Tell The Why Straight Damn It

The New York Times had an article on Sunday about the ongoing fiscal crises and service cuts that are wiping out public services throughout the state, in large part due to past debts and pension costs. But the Times doesn’t tell the why straight. First of all, pension costs are much lower as a share of payroll in the rest of the state than in New York City, and the pension plans for the rest of the state are better funded. No one wants to talk about how much worse off NYC is. Second, in mentioning reasons the Times mentions the stock market decline of 2008 but not the bubble that preceded it, nor the retroactive pension enhancements. The Times doesn’t want to mention the retroactive enhancements because the older generations it cares about made out like, well, bandits, younger generations are being sacrificed, and that is what the Times favors. And the News and the Post, and the legislators and the Mayor and the Governor and the unions. Governments are not going broke because of low stock prices, because stock prices are not low. They are high, relative to dividends paid, and temporarily inflated by Fed policy.

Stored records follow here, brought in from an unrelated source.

# Machine-learning estimates for known or invented materials

Crystal & Functional & Remark & Density [g/cm³] \\
\hline
amorphous Si54Ca46 oxynitride with 40% N & ML-r2SCAN+rVV10 & a learned potential made the glass & 2.91 \\
amorphous Hf71W14La15 oxide & ML-r2SCAN+rVV10 & a learned potential made the glass & 8.31 \\
non-crystalline SnO$_{2}$–P$_{2}$O$_{5}$–ZnO (67.5 mol% SnO$_{2}$, 27.4 mol% P$_{2}$O$_{5}$, 5.1 mol% ZnO) & ML-r2SCAN+rVV10 & a learned potential made the glass & 4.59 \\
non-crystalline HfO$_{2}$–GeO$_{2}$–ZrO$_{2}$ (65 mol% HfO$_{2}$, 18 mol% GeO$_{2}$, 17 mol% ZrO$_{2}$) & ML-r2SCAN+rVV10 & a learned potential made the glass & 7.88 \\
amorphous Ti44Ge2Se54 & ML-r2SCAN+rVV10 & a learned potential made the glass & 4.65 \\
non-crystalline In$_{34}$Ge$_{6}$Te$_{9}$Se$_{51}$ (at.%) & ML-r2SCAN+rVV10 & a learned potential made the glass & 5.49 \\
non-crystalline SiO$_{2}$–BaO–Al$_{2}$O$_{3}$–ZrO$_{2}$ (36.2 mol% SiO$_{2}$, 26 mol% BaO, 13 mol% Al$_{2}$O$_{3}$, 24.9 mol% ZrO$_{2}$) & ML-r2SCAN+rVV10 & a learned potential made the glass & 3.97 \\
non-crystalline SiO$_{2}$–MgO–La$_{2}$O$_{3}$ (58.8 mol% SiO$_{2}$, 28.2 mol% MgO, 13 mol% La$_{2}$O$_{3}$) & ML-r2SCAN+rVV10 & a learned potential made the glass & 3.72 \\
non-crystalline Ta$_{2}$O$_{5}$–GeO$_{2}$–ZrO$_{2}$–WO$_{3}$ (44.9 mol% Ta$_{2}$O$_{5}$, 23.2 mol% GeO$_{2}$, 21.7 mol% ZrO$_{2}$, 10.1 mol% WO$_{3}$) & ML-r2SCAN+rVV10 & a learned potential made the glass & 6.58 \\
a-W$_{61}$Ni$_{12}$Si$_{11}$P$_{16}$ (at.%) & ML-r²SCAN & a learned potential made the glass & 14.60 \\
amorphous Si62B38 oxynitride with 15% N & ML-r2SCAN+rVV10 & a learned potential made the glass & 2.16 \\
non-crystalline Sn$_{60}$As$_{40}$ & ML-r2SCAN+rVV10 & a learned potential made the glass & 6.12 \\
non-crystalline TiO$_{2}$–HfO$_{2}$–Y$_{2}$O$_{3}$ (65.3 mol% TiO$_{2}$, 29.5 mol% HfO$_{2}$, 5.3 mol% Y$_{2}$O$_{3}$) & ML-r2SCAN+rVV10 & a learned potential made the glass & 5.75 \\
non-crystalline Li$_{2}$O–WO$_{3}$–MgO (29.9 mol% Li$_{2}$O, 36.4 mol% WO$_{3}$, 33.8 mol% MgO) & ML-r2SCAN+rVV10 & a learned potential made the glass & 4.70 \\
non-crystalline Al$_{0.42}$Y$_{0.32}$B$_{0.14}$Si$_{0.12}$O$_{0.91}$N$_{0.43}$ & ML-r2SCAN+rVV10 & a learned potential made the glass & 3.75 \\
a-Ti$_{60}$W$_{6}$B$_{34}$ (at.%) & ML-r²SCAN & a learned potential made the glass & 5.53 \\
amorphous Si47B23Zr21Sb9 oxide & ML-r2SCAN+rVV10 & a learned potential made the glass & 3.09 \\
amorphous Mg41B28Na21Zr10 oxide & ML-r2SCAN+rVV10 & a learned potential made the glass & 2.95 \\
a-Fe$_{85}$Ni$_{11}$B$_{4}$ (at.%) & ML-r²SCAN & a learned potential made the glass & 7.70 \\
non-crystalline Ga$_{2}$O$_{3}$–TiO$_{2}$–HfO$_{2}$ (26.6 mol% Ga$_{2}$O$_{3}$, 41.8 mol% TiO$_{2}$, 31.6 mol% HfO$_{2}$) & ML-r2SCAN+rVV10 & a learned potential made the glass & 5.97 \\
non-crystalline Al$_{2}$O$_{3}$–MgO–HfO$_{2}$ (32.5 mol% Al$_{2}$O$_{3}$, 34.4 mol% MgO, 33.1 mol% HfO$_{2}$) & ML-r2SCAN+rVV10 & a learned potential made the glass & 5.16 \\
non-crystalline La$_{2}$O$_{3}$–Al$_{2}$O$_{3}$–Ta$_{2}$O$_{5}$ (43 mol% La$_{2}$O$_{3}$, 35 mol% Al$_{2}$O$_{3}$, 22 mol% Ta$_{2}$O$_{5}$) & ML-r2SCAN+rVV10 & a learned potential made the glass & 5.96 \\
non-crystalline In$_{11}$Sb$_{7}$Te$_{63}$Se$_{19}$ (at.%) & ML-r2SCAN+rVV10 & a learned potential made the glass & 5.67 \\
amorphous Y63Ti22Al15 oxide & ML-r2SCAN+rVV10 & a learned potential made the glass & 4.70 \\
non-crystalline As$_{15}$Te$_{32}$Se$_{53}$ (at.%) & ML-r2SCAN+rVV10 & a learned potential made the glass & 4.90 \\
non-crystalline TeO$_{2}$–Ta$_{2}$O$_{5}$–TiO$_{2}$ (72.2 mol% TeO$_{2}$, 11.1 mol% Ta$_{2}$O$_{5}$, 16.7 mol% TiO$_{2}$) & ML-r2SCAN+rVV10 & a learned potential made the glass & 5.78 \\
non-crystalline Ag$_{13}$Te$_{18}$Se$_{69}$ (at.%) & ML-r2SCAN+rVV10 & a learned potential made the glass & 5.35 \\
amorphous Ti53Si47 oxide & ML-r2SCAN+rVV10 & a learned potential made the glass & 2.93 \\
amorphous B52Sb23S25 & ML-r2SCAN+rVV10 & a learned potential made the glass & 4.16 \\
non-crystalline Si$_{0.55}$La$_{0.45}$O$_{1.5}$N$_{0.19}$ & ML-r2SCAN+rVV10 & a learned potential made the glass & 4.56 \\
non-crystalline Na$_{9}$Si$_{66}$Te$_{25}$ (at.%) & ML-r2SCAN+rVV10 & a learned potential made the glass & 3.67 \\
amorphous Si67Ca33 oxynitride with 37% N & ML-r2SCAN+rVV10 & a learned potential made the glass & 2.83 \\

“These municipalities will not recover when the economy recovers,” said Richard Brodsky, a former assemblyman who is advising Yonkers. “Everybody was complicit in this tsunami, and now it’s landing, but not in Washington or Albany,” he said. “It’s in places like Yonkers, where the choice is between school kids and safe streets.” Wrong. Everyone who was around you working the system in Albany was complicit. You were complicit. Wall Street was complicit. The one percent were complicit. The retired and soon to retire public employees were complicit. The unions were complicit. They made out. Others are victims, irrevocably. You did the deal Brodsky, and you benefitted. Celebrate, you have no right to commiserate! There is one thing we cannot tolerate, just cannot. We cannot tolerate the idea that it was a mistake. It might have been a mistake when their predecessors did it, in the 1960s, leading New York City public services to collapse in the 1970s. But this time, they knew exactly what they were doing. And by the way, slashing benefits for new public employees will not stop public services from being gutted. In fact, they’ll probably just end up being retroactively enhanced again, with not enough money having been set aside, by the next set of Brodskys.